If Windschuttle were saying “yes, Australians massacred the Aborigines and tried to wipe them out as a race and culture, and that was a damn good thing too” he might be the equivalent of 1930s apologists for Stalinism. As it is, he comes across as an antipodean David Irving.

14

Ralph Hitchens 09.14.05 at 9:50 am

To answer mfb’s question, there is at least one: my acquaintance from the Vietnam War Discussion List (VWAR-L) Grover Furr, a professor of medieval literature at Montclair State U. in New Jersey whose enthusiastic scholarly sideline is Soviet history. He thinks Stalin was a “great guy” (an exact quote) and the gulag no more than a well-justified prison system for those misguided souls who couldn’t get on board with the benevolent reforms implemented by the Bolsheviks; and by the way, the numbers of prisoners and the degree of their suffering have been greatly exaggerated by anti-communist historians.
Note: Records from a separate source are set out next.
Computed values

Formula	Symmetry	Functional	n (E ∥ a, λ = 589 nm)	Refractive index n along [010] at λ = 589 nm	c-axis refractive index at 589 nm
SrBiO2I	Cmcm	r2SCAN shifted to the HSE06 gap	2.22	2.13	2.24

Simulation summary

Sb2AsS2 (No. 12), Zn atom occupying a Sb lattice site (3-fold site), 1 in every 12 substituted by rVV10 => DOS near E_F (about ±0.4 eV) 0.242 states/eV per atom
V2MoTe6 (No. 12) by TASK => theoretical band gap 0.0 eV
CuIrS2 (C2/m), (100) surface, 17.5 Å film by DFT-LDA => theoretical band gap 0.4 eV
K2NaSbO4 (No. 82), neutral K monovacancy (site 2 of 2), 32-atom simulation cell, with respect to the elemental phases by MACE-MPA-0+D3(BJ) (machine-learned potential) => formation energy E_f 3.3 eV
B1 TaC, As atom occupying a Ta lattice site, 1 in every 27 substituted by DFT (PBEsol) => DOS near E_F (about ±0.4 eV) 0.290 states/eV per atom
Mg2La3Au3Sn (Amm2), Ag substituting for Mg, 1 in 8 by PET-MAD-S 1.6 (machine-learned potential) => substitutional energy 0.4 eV
BaGaAl (No. 129), (100) slab, t_film = 8.9 Å by SCAN+rVV10 (remark: doubtful: it includes the strain energy of another functional's geometry) => surface energy 0.9 J/m²
La5PtZn4 (P4/mmm), (110) surface, 7.8 Å film by r2SCAN meta-GGA => E_vac − E_F 3.0 eV
Pt4CuGa (No. 12), (100) slab, t_film = 22.0 Å by optPBE-vdW => E_vac − E_F 5.8 eV
Ti2Nb3Ru5, film, in (100) orientation,, ≈13-Å-thick layer, film plane {211} in the underlying cubic frame, outermost Ru exchanged for Ni by DFT (PBEsol) => E_vac − E_F 4.0 eV
Mn3PtNi4 (No. 12) by r2SCAN meta-GGA => DOS near E_F (about ±0.4 eV) 0.541 states/eV per atom, spin polarization near the Fermi level -37.48 %, maximum atom-resolved spin moment 3.813 μ_B
Ag3PSe4 (Pmn21), Bi substituting for Ag (site 2 of 2), 1 in 12 by mBEEF => theoretical largest spacing between adjacent energy levels near the Fermi level 1.050 eV, theoretical highest occupied to lowest unoccupied eigenvalue gap 1.050 eV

Grover recently achieved some notoriety in the blogosphere when he was cited by Michael Berube as an embarrassment to the Left.

15

epoch 09.14.05 at 11:26 pm

The google hits don’t necessarily mean much, social science and humanities practitionars are considered left-wing by default. So their political orientation may only have to be specified when dealing with someone who deviates from the norm.

Further more to the person who asked if there are any historians as leftwing as Windschuttle is rightwing, the left vs right thing is largely based on how you define the center.